* Work request
When you reach the line containing "According to DFT-LDA, VS$_2$" in the records below, start copying exactly, and stop once you have copied the line containing "At the DFT (PBEsol) level, InGa$_2$P$_2$Sb".

───── Task input ─────

Calculated properties

CdAgNaSe2 (P3m1)
functional: HSE06
calculated least direct gap: 0.74 eV

Mo2TaO6 (P42/mnm)
functional: r²SCAN
density: 7.50 g/cm³
energy above competing phases: 56 meV/atom
cohesive energy: 6.41 eV/atom

Mg4Bi2O9 (P-3c1)
functional: G0W0 from r²SCAN, before the exciton
calculated band gap by G0W0, before the exciton: 3.58 eV

CaW2O7 (Cmc21)
functional: r²SCAN
volume: 13.2 Å³/atom

Al2Cu2SeS3 (C2), (11-1)-oriented surface
functional: r²SCAN
surface energy: 0.58 J/m2

YLaO3 (Ibca)
functional: HSE06
calculated band gap: 5.24 eV

ScRbSe2 (R-3m)
functional: r²SCAN
calculated band gap: 1.77 eV

LuScB2O6 (R-3), (10-10)-oriented surface
functional: r²SCAN
surface energy: 1.21 J/m2

VHfO4 (P2/c)
functional: r²SCAN
bulk modulus: 246 GPa

FeMn3Si4 (R3)
functional: r²SCAN+DMFT at 600 K with a fixed double counting
magnetic ions' share of the states at the poorer edge of the gap by DMFT, taken as 0 if there is no gap or a wide band sets it: 0.00 %

KSbP2S6 (P21)
functional: r²SCAN
shear modulus: 9 GPa
Young's modulus: 22 GPa

SnSr2S4 (Ama2)
functional: r²SCAN+rVV10
volume: 26.7 Å³/atom
experiment: volume 26.61 Å³/atom (diffraction)

AlSbO4 (I-4)
functional: r²SCAN
shear modulus: 13 GPa
Young's modulus: 30 GPa

PtFe15 (Pm-3m)
functional: r²SCAN
shear modulus: 67 GPa
Young's modulus: 178 GPa

MgGa2Se4 (I-4)
functional: HSE06
calculated band gap: 2.91 eV
experiment: band gap 2.96 eV (defect chalcopyrite-like, tetragonal, powder, 300 K, UV-Vis-NIR diffuse reflectance)

Li3CrO4 (Pmn21)
functional: r²SCAN+U
bulk modulus: 70 GPa

B20-type MnGe
functional: r²SCAN
bulk modulus: 78 GPa
experiment: bulk modulus 106 GPa (cubic B20, powder, neutron diffraction under pressure)

In2ZnY3 (P4/mmm)
functional: r²SCAN
formation energy: -0.55 eV/atom

Ni2In-type Co2Ge
functional: r²SCAN
density: 9.16 g/cm³
energy above competing phases: 138 meV/atom
cohesive energy: 4.38 eV/atom
states at Fermi level: 0.62 per eV per atom
experiment: density 8.91 g/cm³ (hexagonal)

Ni3B (Pnma), (301) surface, no spin
functional: r²SCAN
surface energy: 2.71 J/m2

AlNb4C2 (P63/mmc)
functional: GGA-PBEsol
shear modulus: 110 GPa
Young's modulus: 280 GPa

Mn3Co2O8 (Pmn21), (001)-oriented surface
functional: r²SCAN
remark: may be polar
surface energy: 0.87 J/m2

Ni2La3O7 (Cmcm)
functional: r²SCAN
bulk modulus: 155 GPa
experiment: bulk modulus 143.6 GPa (bilayer Ruddlesden-Popper (2222), single crystal, high-pressure single-crystal XRD)

Fe2Li2Si4O11 (P-1)
functional: r²SCAN+U
bulk modulus: 85 GPa

Ir3Li (Imm2)
functional: r²SCAN
volume: 13.6 Å³/atom
experiment: volume 13.57 Å³/atom (diffraction)

LiScO2 (P63/mmc)
functional: r²SCAN
formation energy: -3.00 eV/atom

RhZr5 (Cmcm)
functional: r²SCAN
magnetic moment: 0.00 μB/atom

α-AlNaO2
functional: r²SCAN
magnetic moment: 0.00 μB/atom

Ca3PBr3 (Pm-3m)
functional: r²SCAN+rVV10
bulk modulus: 42 GPa

Na2S4O6·2H2O (C2)
functional: the RPA on the volume (on PBEsol's orbitals)
volume by the RPA: 13.32 Å³ per atom

LaPS3 (Pna21)
functional: the RPA on the bulk modulus (on r²SCAN's orbitals)
bulk modulus by the RPA: 60.1 GPa

BiInTe (Pnma)
functional: a fit to the RPA's screening (on r²SCAN's bands)
inverse range of the screening: 1.13 Å⁻¹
Calculated properties

Crystal	System	Method	Remark	ΔG at 25 °C from the lower to the upper of the two points defining the ωB97M-V barrier [kJ mol⁻¹]
the aqueous cleavage of the Si-O bond of SiF3-OSi(NH2)3 (a cluster model of silicon oxynitride) by water (helped by H3PO4)	3 further explicit waters, etchant at 1 mol/L, associative path	B3LYP-D4/C-PCM	this method missed its lab check	29.3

| compound | case | method | remark | E_act (adsorbed reactants → TS) [eV] | TS energy relative to isolated reactants [eV] | activation energy of the reverse reaction [eV] | overall activation energy (maximum energy increase from any state to any subsequent state) [eV] |
|---|---|---|---|---|---|---|---|
| F-terminated Si(100)-(2×1) (one F per dimer atom) | etch step F2(g) → F (on a further Si and a further Si) + F (on the site's neighbour Si), with the surface's Si-Si parted (the first reaction of F2 near the Si-Si dimer bond of (*O)2(*SiF)SiF; O inserted in two of its back bonds), lateral cell size: 1.18 nm² | r2SCAN+rVV10 | this method missed its lab check on barriers; another bond may react more easily | 0.04 | -0.12 | 6.55 | 0.04 |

{"compound": "HfZrTiNi4AsP3", "space_group": "No. 6", "method": "PBEsol", "energy of mixing from HfZrTiNi4As4 and HfZrTiNi4P4 in the Pm structure [meV/atom]": -13.63}
{"compound": "NbVW2O10", "space_group": "C2", "method": "PBEsol", "remark": "doubtful: the cell and its end members may not have kept one structure", "energy of mixing from NbWO5 and VWO5 in the C2/c structure [meV/atom]": 31.19}
{"compound": "TiAgCuAl9 intermetallic", "space_group": "No. 99", "system": "neutral Ag-on-Al antisite defect (AgAl) (next to 8 Al and 4 Ti), 24 atoms per supercell, pure elements as reference", "method": "r2SCAN", "defect formation energy [eV]": 0.7}
{"compound": "Sr2NiCuP2 (strontium nickel copper phosphide)", "space_group": "No. 187", "system": "(11-20) facet, thickness t = 9.9 Å", "method": "rMS-RPBEl", "work function [eV]": 3.0}
{"compound": "Ir3Si (iridium silicide)", "space_group": "No. 140", "system": "Cd incorporated on the Ir sublattice (CdIr) (12-fold site), 4.17% Cd doping", "method": "PBEsol", "density of states within about 0.4 eV of the Fermi level [states/eV per atom]": 0.514}
{"compound": "CaHfO3 (calcium hafnium oxide)", "space_group": "No. 148", "system": "(10-11) facet, thickness t = 9.1 Å", "method": "PBEsol", "ionization energy [eV]": 5.2}
{"compound": "Al3AsSb2", "space_group": "No. 119", "system": "Ge incorporated on the As sublattice (GeAs), 1/9 substitution", "method": "PBEsol", "remark": "doubtful", "net spin moment of the cell [μB]": 0.221, "largest spin moment on one atom [μB]": 0.029}
{"compound": "BaCaZn intermetallic", "space_group": "No. 107", "system": "(1 1 0) facet, thickness t = 13.6 Å", "method": "r²SCAN+SOC", "work function [eV]": 2.6}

Computed values

According to HSE06 hybrid DFT, Cd4BeSTe4 (space group Cm) has a volume per atom of 30.6 Å^3/atom.

At the MACE-MPA-0 (machine-learned potential) level, TiNbMoCo (space group Imm2) shows a volume per atom of 15.3 Å^3/atom.

At the MACE-MPA-0+D3(BJ) (machine-learned potential) level, La$_4$PbGeI$_4$ (space group C2/m, monoclinic) shows a volume per atom of 37.5 Å^3/atom.

According to DFT-LDA, VS$_2$ (space group P4$_2$/mnm, tetragonal) has a volume per atom of 16.3 Å^3/atom.

According to DFT (PBEsol), Ba4Sr4Ca5 (space group I4/m) has a volume per atom of 49.7 Å^3/atom.

At the PET-OMat-S (machine-learned potential) level, PdPt$_2$Si$_2$ (space group P4/mbm, tetragonal) shows a volume per atom of 14.7 Å^3/atom.

At the r2SCAN+D3(BJ) level, Hf$_2$ZrTiPt$_4$S$_{16}$ (space group C2/m, monoclinic) shows a volume per atom of 20.1 Å^3/atom.

According to r2SCAN meta-GGA, In$_2$Cu$_2$BiSb (space group P$\bar{4}$m2, tetragonal) has a volume per atom of 22.9 Å^3/atom.

According to PBEsol+D3(BJ), K$_2$Rb$_3$AuO$_2$Te (space group Pmm2, orthorhombic) has a volume per atom of 30.0 Å^3/atom.

According to PET-OMat-S (machine-learned potential), Ca$_2$IrPtN$_2$ (space group Pmmm, orthorhombic) has a volume per atom of 17.1 Å^3/atom.

At the HSE06 hybrid DFT level, Li$_2$HfTiRh$_2$Pb$_2$ (space group P$\bar{4}$m2, tetragonal) shows a volume per atom of 16.3 Å^3/atom.

According to PET-OMat-S (machine-learned potential), BaSrBi2O6 (space group Cm) has a volume per atom of 16.7 Å^3/atom.

According to r2SCAN meta-GGA, Ta4NiPt (space group I422) has a volume per atom of 16.5 Å^3/atom.

According to PET-MAD-S 1.6 (machine-learned potential), La8Pt2Se2Te3S (space group C2/m) has a volume per atom of 30.3 Å^3/atom.

At the PET-MAD-S 1.6 (machine-learned potential) level, LiCaSb (space group Pnma) shows a volume per atom of 24.5 Å^3/atom.

At the DFT (PBEsol) level, PtAg$_5$ (space group Pm, monoclinic) shows a volume per atom of 16.3 Å^3/atom.

At the r2SCAN meta-GGA level, CsClF (space group I4/mmm, tetragonal) shows a volume per atom of 28.7 Å^3/atom.

At the DFT (PBEsol) level, InGa$_2$P$_2$Sb (space group Cm, monoclinic) shows a volume per atom of 24.3 Å^3/atom.

According to EAM (force field), Pt has a volume per atom of 15.7 Å^3/atom. In experiments on Pt (Fm-3m), the volume is 15.08 Å³/atom (diffraction).

At the DFT (PBEsol) level, Al$_5$AsTeSe$_3$ (space group Imm2, orthorhombic) shows a volume per atom of 20.2 Å^3/atom.

At the HSE06 hybrid DFT level, YScCSe (space group R3m, rhombohedral) shows a volume per atom of 18.1 Å^3/atom.

According to MS-PBEl, Hf$_3$Zr$_2$TiAg$_6$ (space group Cmm2, orthorhombic) has a volume per atom of 19.0 Å^3/atom.

At the r2SCAN+D3(BJ) level, Ag2GeS2Se (space group Cmc21) shows a volume per atom of 23.1 Å^3/atom.

At the SevenNet-l3i5 (machine-learned potential) level, GaO (space group Immm, orthorhombic) (remark: doubtful: it relaxed to a cell whose proportions differ from the given one's by over 8%) shows a volume per atom of 14.5 Å^3/atom.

Calculated properties

Calculations on HgNa2GeO4 (space group Pc) with hybrid DFT (HSE06) yield a calculated least direct gap of 2.99 eV. With hybrid DFT (HSE06), we obtain for Al3Ga4Zn3Ge3N13 (space group P6_3) a calculated least direct gap of 3.33 eV and a calculated band gap with spin-orbit coupling of 3.32 eV. Calculations on Al2BeSiO6 (space group Pna2_1) with DFT (r2SCAN) yield a calculated least direct gap of 6.95 eV. Calculations on silver orthovanadate (space group C2/c) with hybrid DFT (HSE06) yield a calculated least direct gap of 2.46 eV. Calculations on LaTlO3 (space group P6_3cm) with hybrid DFT (HSE06) yield a calculated least direct gap of 2.47 eV and a calculated band gap with spin-orbit coupling of 2.42 eV. Experimentally, AgI (P63mc) has a band gap of 2.8 eV. Experimentally, AgI (iodargyrite, P63mc) has a density of 5.683 g/cm³ (X-ray). Experimentally, AgI (wurtzite, P63mc) has a band gap of 2.8 eV (300 K). With HSE06+D3, we obtain for silver iodide-IV a calculated least direct gap of 2.27 eV, a calculated band gap with spin-orbit coupling of 1.94 eV, a density of 6.65 g/cm³ and an energy above competing phases of 13 meV/atom. Calculations on MgGdLiSiO4F2 (space group I4_1/acd) with hybrid DFT (HSE06) yield a calculated least direct gap of 6.63 eV, a density of 4.71 g/cm³ and an energy above competing phases of 19 meV/atom. With hybrid DFT (HSE06), we obtain for Ba2Zn(BO3)2 (space group R-3m) a calculated least direct gap of 5.66 eV and a calculated band gap with spin-orbit coupling of 5.66 eV. Experimentally, SmZnAsO (P4/nmm) has a band gap of 1.9 eV (optical). Calculations on SmZnAsO (space group R-3m) with hybrid DFT (HSE06) (remark: 4f levels left out) yield a calculated least direct gap of 1.70 eV and a calculated band gap with spin-orbit coupling of 1.45 eV. With hybrid DFT (HSE06), we obtain for aluminum titanate (space group C2/m) a calculated least direct gap of 4.75 eV. With hybrid DFT (HSE06), we obtain for HfZrO4 (space group Pmma) a calculated least direct gap of 5.66 eV. With DFT (r2SCAN), we obtain for ScBi2K2CsO6 (space group P-3) a calculated least direct gap of 3.15 eV. Calculations on IrCo2Cu3O6 (space group C2/m) with DFT (r2SCAN) yield a calculated least direct gap of 0.90 eV. Calculations on ScCu2YTe2Se2 (space group P3m1) with hybrid DFT (HSE06) yield a calculated least direct gap of 1.82 eV and a density of 5.52 g/cm³. Calculations on CdS2 (space group Pbca) with hybrid DFT (HSE06) yield a calculated least direct gap of 2.11 eV and a calculated band gap with spin-orbit coupling of 1.96 eV. Calculations on Sc2TiO5 (space group Cmcm) with hybrid DFT (HSE06) yield a calculated least direct gap of 5.02 eV.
Simulation summary

formula, space group, functional, DOS(EF) [per eV per atom]
ZrTa2Sn, Cmcm, DFT (r2SCAN), 0.59
Np2Rb3S6Zr, C2/m, r²SCAN+rVV10, 0.30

{"formula": "CaZn2O3", "sg": "I4/mmm", "xc": "SCAN", "remark": "doubtful: it includes the strain energy of another functional's geometry", "ΔH_f [eV/atom]": -2.1}
{"formula": "Mo3NbN4", "sg": "P4/mmm", "xc": "r²SCAN", "calculated density [g/cm³]": 8.837, "mean NN distance [Å]": 2.156, "lattice constant a [Å]": 3.076, "lattice parameter c [Å]": 8.674, "average Mo-site bond length (6 nearest neighbors) [Å]": 2.170}
{"formula": "bct Sn", "sg": "I4/mmm", "xc": "GGA-PBE", "electronic DOS in a window of about ±0.2 eV centered on the Fermi energy [states/eV per atom]": 0.536, "⟨v_F⟩ [10⁵ m/s]": 15.00, "Hill shear modulus [GPa]": 7.19, "aggregate Young's modulus Y (VRH) [GPa]": 20.50, "single-crystal elastic constant C11 [GPa]": 58.35, "single-crystal elastic constant C12 [GPa]": 42.81, "measured": "Sn (I41/amd): shear modulus = 17.2 GPa, Young's modulus = 53.94 GPa (polycrystal, 298 K)"}
{"formula": "ordered Mg0.5Zn0.5O", "sg": "R-3m", "case": "+0.8% uniaxial strain along [1-100]", "xc": "rigid-ion Morse (force field)", "remark": "without LO-TO splitting", "highest Γ-point phonon frequency [cm-1]": 703}
{"formula": "InAlO3", "sg": "R3m", "case": "-2.4% biaxial strain in the (0001) plane", "xc": "PW91", "theoretical bandgap energy [eV]": 2.2}
{"formula": "TiAl2", "sg": "Cmcm", "xc": "PET-OMAD-S (machine-learned potential)", "mean atomic volume [Å3/atom]": 16, "measured": "TiAl2 (Cmmm): volume = 16.09 Å³/atom (diffraction)"}
{"formula": "alpha-Ti", "sg": "P63/mmc", "case": "-1.6% biaxial strain in the (0001) plane", "xc": "AM05", "mean atomic volume [Å3/atom]": 16, "measured": "unstrained Ti (P63/mmc): volume = 17.66 Å³/atom (diffraction)"}
{"formula": "wurtzite BP", "case": "+2% uniaxial strain along [0001]", "xc": "GGA-PBEsol", "Hill shear modulus [GPa]": 160.1, "aggregate Young's modulus Y (VRH) [GPa]": 359.1, "single-crystal elastic constant C11 [GPa]": 404.8, "single-crystal elastic constant C12 [GPa]": 58.91, "single-crystal elastic constant C13 [GPa]": 19.10, "measured": "unstrained BP (F-43m): shear modulus = 136 GPa, Young's modulus = 324 GPa"}
{"formula": "cubic perovskite KMgF3", "case": "at 3 GPa", "xc": "PW91", "theoretical bandgap energy [eV]": 7.6}
{"formula": "RuAl", "sg": "P-6m2", "xc": "GGA-PBEsol", "electrical resistivity at 300 K [μΩ cm]": 6, "measured": "RuAl (Pm-3m): resistivity = 14.3 μΩ cm (polycrystal, 300 K, van der Pauw)"}
{"formula": "RbLaO2", "sg": "R-3m", "xc": "HSE06@PBE", "theoretical minimum direct band gap [eV]": 4.930}
{"formula": "1T-SnS2", "xc": "MACE-MPA-0+D3(BJ) (machine-learned potential)", "mean atomic volume [Å3/atom]": 22}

First-principles data

a mean-field microkinetic model on rev-vdW-DF2 (worse than guessing on published processes) predicts that thermal ALD of Rh on Rh(111) from RhH(CO)4, then (CH3)2NNH2 (doses: 10 Pa for 2 s then 100 Pa for 10 s, with 5 s purges) (remark: this model missed its lab check; the model has no sink for the precursor's carbon, so any that stays limits growth; unlimited, CVD-like growth from an endless supply of gas, with solid C favoured) has a net Rh GPC at 100 °C of 7.2 atoms/nm², a net Rh GPC at 200 °C of 5100 atoms/nm², a net Rh GPC at 300 °C of 150000 atoms/nm² and a net Rh GPC at 400 °C of 140000 atoms/nm².
a mean-field microkinetic model on rev-vdW-DF2 (worse than guessing on published processes) gives the Rh(CH2CHCH2)(CO)2/SiH2I2 thermal ALD process for RhSi on Si-terminated RhSi(011) (MnP type, b < a < c setting) (doses: 10 Pa for 2 s then 100 Pa for 10 s, with 5 s purges) (remark: this model missed its lab check; growth from the precursor alone may be false; the model has no sink for the precursor's carbon, so any that stays limits growth; by-products leave only because the model's crowding weakens their binding; self-limited growth, with solid SiC favoured) a net Rh GPC at 200 °C of 3.2 atoms/nm² and a net Si GPC at 200 °C of 4.2 atoms/nm².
band alignment (HSE06, as a correction to r²SCAN) gives the (010) surface of GdTaO4 (C2/c) an electron barrier height Φe from cubic SiC calculated with HSE06 of 1.61 eV, a HSE06 hole injection barrier from cubic SiC of 1.91 eV and a HSE06 barrier height min(Φe, Φh) from SiC (cubic) for the most stable surface orientation of 1.61 eV. band alignment (HSE06, as a correction to r²SCAN) predicts that YHfTaO6(210) (Pna2_1) (against: SiC) (remark: about 0.8 eV less on a face of like energy) has an electron barrier height Φe from cubic SiC calculated with HSE06 of 2.97 eV. band alignment (HSE06, as a correction to r²SCAN) predicts that LaSc(BO3)2(112) (P-1) (against: SiC) (remark: about 1.1 eV less on a face of like energy) has an electron barrier height Φe from cubic SiC calculated with HSE06 of 3.31 eV. band alignment (HSE06, as a correction to r²SCAN) predicts that La2Si2O7(10-1) (P2_1/c) (against: SiC) has an electron barrier height Φe from cubic SiC calculated with HSE06 of 2.72 eV, a HSE06 hole injection barrier from cubic SiC of 1.53 eV and a HSE06 barrier height min(Φe, Φh) from SiC (cubic) for the most stable surface orientation of 1.53 eV.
band alignment (HSE06, as a correction to r²SCAN+rVV10) gives the (001) face of tetragonal Ba3 F3 Hf3 O8 Rb1 (No. 129) (against: CdTe) a barrier for electrons from CdTe by HSE06 at the most stable face of 4.94 eV, a barrier for holes from CdTe by HSE06 at the most stable face of -1.47 eV and a limiting barrier from CdTe by HSE06 of -1.47 eV. band alignment (HSE06, as a correction to r²SCAN+rVV10) predicts that the (10-14) surface of LiDyO2 (R-3m) (against: CdTe) (remark: the crystal distorts in a learned potential; 4f levels left out) has a barrier for electrons from CdTe by HSE06 at the most stable face of 4.39 eV, a barrier for holes from CdTe by HSE06 at the most stable face of -0.06 eV and a limiting barrier from CdTe by HSE06 of -0.06 eV.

Computed values

DFT-HSE06 run on SrCdSnSe4 in Ama2 finished: assured hole DOS mass mdh calculated with the HSE06 hybrid functional = 0.97 m0
DFT-HSE06 run on ScInTe3 in R3m finished: assured hole DOS mass mdh calculated with the HSE06 hybrid functional = 0.50 m0, mean intralayer hole effective mass with the HSE06 hybrid functional = 0.252 m0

─────

* Answer box
According to DFT-LDA, VS$_2$ (space group P4$_2$/mnm, tetragonal) has a volume per atom of 16.3 Å^3/atom.

According to DFT (PBEsol), Ba4Sr4Ca5 (space group I4/m) has a volume per atom of 49.7 Å^3/atom.

At the PET-OMat-S (machine-learned potential) level, PdPt$_2$Si$_2$ (space group P4/mbm, tetragonal) shows a volume per atom of 14.7 Å^3/atom.

At the r2SCAN+D3(BJ) level, Hf$_2$ZrTiPt$_4$S$_{16}$ (space group C2/m, monoclinic) shows a volume per atom of 20.1 Å^3/atom.

According to r2SCAN meta-GGA, In$_2$Cu$_2$BiSb (space group P$\bar{4}$m2, tetragonal) has a volume per atom of 22.9 Å^3/atom.

According to PBEsol+D3(BJ), K$_2$Rb$_3$AuO$_2$Te (space group Pmm2, orthorhombic) has a volume per atom of 30.0 Å^3/atom.

According to PET-OMat-S (machine-learned potential), Ca$_2$IrPtN$_2$ (space group Pmmm, orthorhombic) has a volume per atom of 17.1 Å^3/atom.

At the HSE06 hybrid DFT level, Li$_2$HfTiRh$_2$Pb$_2$ (space group P$\bar{4}$m2, tetragonal) shows a volume per atom of 16.3 Å^3/atom.

According to PET-OMat-S (machine-learned potential), BaSrBi2O6 (space group Cm) has a volume per atom of 16.7 Å^3/atom.

According to r2SCAN meta-GGA, Ta4NiPt (space group I422) has a volume per atom of 16.5 Å^3/atom.

According to PET-MAD-S 1.6 (machine-learned potential), La8Pt2Se2Te3S (space group C2/m) has a volume per atom of 30.3 Å^3/atom.

At the PET-MAD-S 1.6 (machine-learned potential) level, LiCaSb (space group Pnma) shows a volume per atom of 24.5 Å^3/atom.

At the DFT (PBEsol) level, PtAg$_5$ (space group Pm, monoclinic) shows a volume per atom of 16.3 Å^3/atom.

At the r2SCAN meta-GGA level, CsClF (space group I4/mmm, tetragonal) shows a volume per atom of 28.7 Å^3/atom.

At the DFT (PBEsol) level, InGa$_2$P$_2$Sb (space group Cm, monoclinic) shows a volume per atom of 24.3 Å^3/atom.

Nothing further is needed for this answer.